What needs to be done: Nothing but a number is needed: the count of lines below that include "enthalpy".

--- Available data ---

DFT results

## amorphous Si<sub>3</sub>N<sub>4</sub> with 4.3×10¹⁴ cm⁻² NH<sub>2</sub> and 4.3×10¹⁴ cm⁻² NH, bis(tert-butylimido)bis(dimethylamido)molybdenum adsorbed on a full inhibitor layer of acetic acid (bound by AcOH + NH2* → C2H3O2* + NH3; 4.3 per nm²), 1.16 nm² cell
r²SCAN+rVV10 results
remark: crowded by its periodic images; one patch of a glass that a learned potential made; the slab has a lower form
d<sub>min</sub>(N_molecule–C_inhibitor): 2.94 Å
z(Mo, precursor) − z(top heavy atom, undisturbed layer): 1.8 Å
net Bader charge on the adsorbed molecule: 0.05 e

Calculated properties

Calculations on triclinic MnLi3B3O7 (P-1, #2) with PBE+U yield a mean atomic volume of 10.2 Å3/atom.

Calculations on trigonal ordered Mg0.5Zn0.5S0.75Se0.25 (P3m1, #156) with GGA-PBE yield a formation enthalpy of -1.08 eV/atom.

Calculations on orthorhombic LaSbN2I2 (Pmm2, #25) (under an applied pressure of 4 GPa) with vdW-DF yield a mean atomic volume of 27.1 Å3/atom.

With HSE06 hybrid DFT, we obtain for trigonal Al3Ga3As5Sb (P3m1, #156) (under biaxial strain of -1% in the (0001) plane) a theoretical smallest valence-to-conduction band gap at the same k-point of 0.728 eV.

Calculations on RhCuSbAs (P3m1) with PET-OMat-S (machine-learned potential) yield a formation enthalpy of -0.18 eV/atom.

With PBE+D3(BJ), we obtain for InS (C2/m) (+2% biaxial strain in the (010) plane) a strain energy of 5.237 meV atom⁻¹ and an average in-plane stress (tensile positive) of 1.871 GPa.

Calculations on Gd4PtPb (F-43m) with PBE+U yield a mean atomic volume of 29.0 Å3/atom.

Measurements on unstrained SiO2 (α-quartz, P3121) find an electronic permittivity of 2.4. Calculations on stishovite (SiO2) (+1.5% [100] uniaxial strain) with PBE+D2 yield an average ε_∞ of 3.453.

With GGA-PBEsol, we obtain for Ge3C (P3m1) a K_0 of 94 GPa.

Calculations on rhombohedral MoNb2Ta2C5 (R-3m, #166) ((0001) plane strained biaxially by +3%, remaining dimensions unchanged) with r2SCAN meta-GGA yield a density of states within about 0.2 eV of the Fermi energy of 0.435 states/eV per atom.

Calculations on cubic FeTlCs2F6 (Fm-3m, #225) (+1.12% shear deformation between [110] and [001]) with GGA-PBE yield a maximum spin magnetic moment on a single atom of 4.297 Bohr magnetons.

Calculations on trigonal Zr2HfS6 (P-3m1, #164) (+1.5% shear deformation between [1-100] and [11-20]) with HSE06@PBE yield a theoretical smallest valence-to-conduction band gap at the same k-point of 2.615 eV.

With GGA-PBE, we obtain for monoclinic SnCoAg2O4 (C2/m, #12) (alternating spin-up and spin-down (010) planes) a theoretical density of 6.825 g/cc and an average nearest-neighbor distance of 2.099 angstrom.

With GGA-PBE, we obtain for cubic Ni6Ta6C (Fd-3m, #227) a magnetization M of 0.00 μB/atom.

Calculations on cubic WTi (Pm-3m, #221) (under biaxial strain of +1% in the (001) plane) with GGA-PBEsol yield a theoretical density of 12.35 g/cc, an average nearest-neighbor distance of 2.726 angstrom, a minimum distance from W to its nearest neighbors of 2.726 angstrom, a largest W–ligand distance in the first coordination shell of 2.726 angstrom and a strain perpendicular to the (001) plane of -1.334 %.

With GLLB-SC, we obtain for monoclinic ordered Sn0.5Ge0.5Bi2Se4 (C2/m, #12) a hole conductivity effective mass (directional harmonic mean) of 0.206 m_e.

Simulation summary

Ga2Bi2Se5 [P-3m1] was studied in r2SCAN, where its near-Fermi-level density of states (DOS, window half-width ≈ 0.2 eV) equals 0.177 states/eV per atom.
Within SevenNet-l3i5 (machine-learned potential), trigonal ordered TiW$_{0.5}$Mo$_{0.5}$Co$_4$ [No. 156] is found to have a lowest Γ-point phonon frequency excluding acoustic modes (imaginary reported as negative) of 13.33 1/cm.
tetragonal Ge$_3$Li$_4$Sr [No. 123] was studied in MS-PBEl, where its average volume per atom equals 21.3 A^3/atom.
Experimentally, unstrained As2S2Se (amorphous) has an optical gap of 1.79 eV (298 K, photon energy where absorption coefficient is about 8 cm-1, optical transmission). As2S2Se [R-3m] (+1.5% biaxial strain in the (0001) plane, other dimensions held) was studied in rev-vdW-DF2, where its theoretical E$_{gap}$ equals 0.56 eV.
trigonal Br$_2$GeLa$_2$ [No. 164] (with the lattice vectors of La$_2$SiBr$_2$) was studied in MVS, where its theoretical E$_{gap}$ equals 0.71 eV.
GeAs2Te4 [R-3m] was studied in LDA (remark: doubtful: the gap is so narrow that the bands may be crossed or inverted), where its theoretical E$_{gap}$ equals 0.11 eV.
Within HSE06, orthorhombic Au$_2$CdGeS$_4$ [No. 31] is found to have a theoretical lowest direct bandgap of 2.314 eV.
Within r2SCAN+rVV10, TiBiO3 [R-3c] (remark: doubtful: it includes the strain energy of another functional's geometry) is found to have an E$_{form}$ of -2.29 eV/atom.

DFT results

crystal & case & functional & remark & transition-state Bader charge of the reacting Ru atom [e] & transition-state Bader charge of the reacting C atom [e] & transition-state Bader charge of the reacting H atom [e] \\
\hline
pristine Ru(0001) & reaction Ru(chd)(CO)3 → C9H7O3Ru* + H* (by C-H scission; Ru(chd)(CO)3 = tricarbonyl(1,3-cyclohexadiene)ruthenium) at a full inhibitor layer of ethanol (bound by EtOH → C2H5O* + ½ H2; 5.7 per nm²), less one molecule per cell,, 1.57 nm² cell & r²SCAN+rVV10 & an unconfirmed saddle; the inhibitors move aside, over an unknown barrier & 0.04 & -0.22 & 0.02 \\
Computed values

rev-vdW-DF2 predicts that WMo2VTe8 (space group Pm) has a volume of 25.8 Å³ per atom.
Simulation summary

| Compound | Symmetry | Case | Method | Remark | Maximum local spin moment [μB] | measured |
|---|---|---|---|---|---|---|
| KMnS₂(001) surface | C2/c | 7.3 Å film | RPBE+U | - | 4.073 | - |
| CoF₃ (cobalt(III) fluoride) | R3̄c | (101̄0) surface plane, 4.4 Å film | DFT-PBE | not the ground state | 2.931 | - |
| WHfMoReSe₈ | Pmm2 | - | DFT-PBE | doubtful | 0.146 | - |
| alpha-MoCl3 | C2/m | sheet, 1 layer | HSE06@PBE | - | 0.779 | - |
| MgNb2O6 | P-421m | W substituting for Nb (site 1 of 2), 1 in 8 | DFT-PBEsol | doubtful | 0.221 | - |
| CrMn₃Te₄ | P3̄m1 | - | DFT-PBEsol | not the ground state | 3.384 | - |
| MgCr₂O₄ (magnesium chromite) | I4₁/amd | - | DFT (r2SCAN) | - | 2.821 | ordered moment = 1.63 μB (for Cr, neutron powder diffraction) |
| Ba₂ZrTiO₆ | P4mm | neutral oxygen-site vacancy (next to 2 Zr), 40-atom cell | DFT-PBE | - | 0.000 | - |
| MgFeF4 | Cmmm | (100) surface, 6.7 Å film | DFT-PBEsol | - | 3.635 | - |
| K₂NiO₂ | I4/mmm | under -1% of biaxial strain in the (001) plane | r2SCAN+rVV10 | - | 1.292 | - |
| SrTiO3 | Cm | V substituting for Ti, under +0.75% of biaxial strain in the (11-20) plane, 25% V | DFT-PBE | doubtful | 0.822 | - |
| NiPS₃ (nickel thiophosphate) | C2/m | 2D form, 2 layers | r2SCAN+rVV10 | not the ground state | 1.408 | - |
| orthorhombic gadolinium scandate(100) surface | - | 11.5 Å film | hybrid DFT (HSE06) | - | 6.882 | - |
| CuCrS₂ (copper chromium disulfide) | R3m | (112̄0) surface plane, 5.2 Å film | DFT-PBE | - | 3.253 | - |
| MnZnCl4 | - | sheet | DFT-PBE | - | 4.368 | - |
| NiIBr | - | sheet | DFT-PBEsol | - | 1.298 | - |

Computed values

## LaCu2Si2 [I4/mmm]
r2SCAN meta-GGA results
computed band gap: 0.00 eV
expt.: band gap 0 eV (ThCr2Si2 type, a metal, no gap)

## Ba₅As₂O₂ [#46]
HSE06 hybrid DFT results
computed band gap: 1.74 eV

## Hg₂SiO₄ [#70]
HSE06 hybrid DFT results
computed band gap: 2.96 eV

## Hg₇Cd₈OsTe₈Se₈ [#1]
HSE06 hybrid DFT results
computed band gap: 0.11 eV

## Hf₈Zr₇ReO₃₂ [#1]
r2SCAN meta-GGA results
computed band gap: 1.93 eV

## tetragonal PbTiO₃
G0W0 with spin-orbit coupling results
computed band gap: 3.48 eV

## Ba₂RhCu [#194]
vdW-DF-cx results
computed band gap: 0.00 eV

## CuZn₂InS₄ [#31]
r2SCAN meta-GGA results
computed band gap: 1.19 eV

## Ba₄Hf₃S₁₀ [#139]
r2SCAN+rVV10 results
computed band gap: 0.96 eV

## MnSiB [P21/m]
r2SCAN meta-GGA results
computed band gap: 0.00 eV

## ordered Sr₀.₅Ca₀.₅O₂ [#12]
HSE06 hybrid DFT results
computed band gap: 4.90 eV

## Mg7Zn56SnO64 [Cm]
HSE06 hybrid DFT results
computed band gap: 0.84 eV

## KNdPdO₃ [#12]
r2SCAN meta-GGA results
remark: 4f levels left out
computed band gap: 0.88 eV

## CaWF₆ [#166]
HSE06 hybrid DFT results
computed band gap: 1.90 eV

## Gd3InO6 [R-3]
HSE06 hybrid DFT results
computed band gap: 4.98 eV

## ordered Mg₀.₅Cd₀.₅Te₀.₅Se₀.₅ [#160]
HSE06+D3 results
computed band gap: 1.92 eV

## Hf₂NiAl₃ [#194]
r2SCAN meta-GGA results
computed band gap: 0.00 eV

## orthorhombic Al₂Mo₃O₁₂
HSE06 hybrid DFT results
computed band gap: 5.43 eV

## triclinic KGdMo₂O₈
HSE06 hybrid DFT results
computed band gap: 4.92 eV

## CdAl₄As₄S [#160]
HSE06 hybrid DFT results
computed band gap: 2.24 eV

## Sm₃WO₇ [#20]
HSE06 hybrid DFT results
remark: 4f levels left out
computed band gap: 1.44 eV

## Ti₂SiN [#194]
HSE06 hybrid DFT results
computed band gap: 0.00 eV

## PNF₂ [#36]
HSE06 hybrid DFT results
computed band gap: 7.68 eV

## CdBe₄Te₅ [#82]
G0W0 with spin-orbit coupling results
computed band gap: 3.05 eV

---

Answer box: 2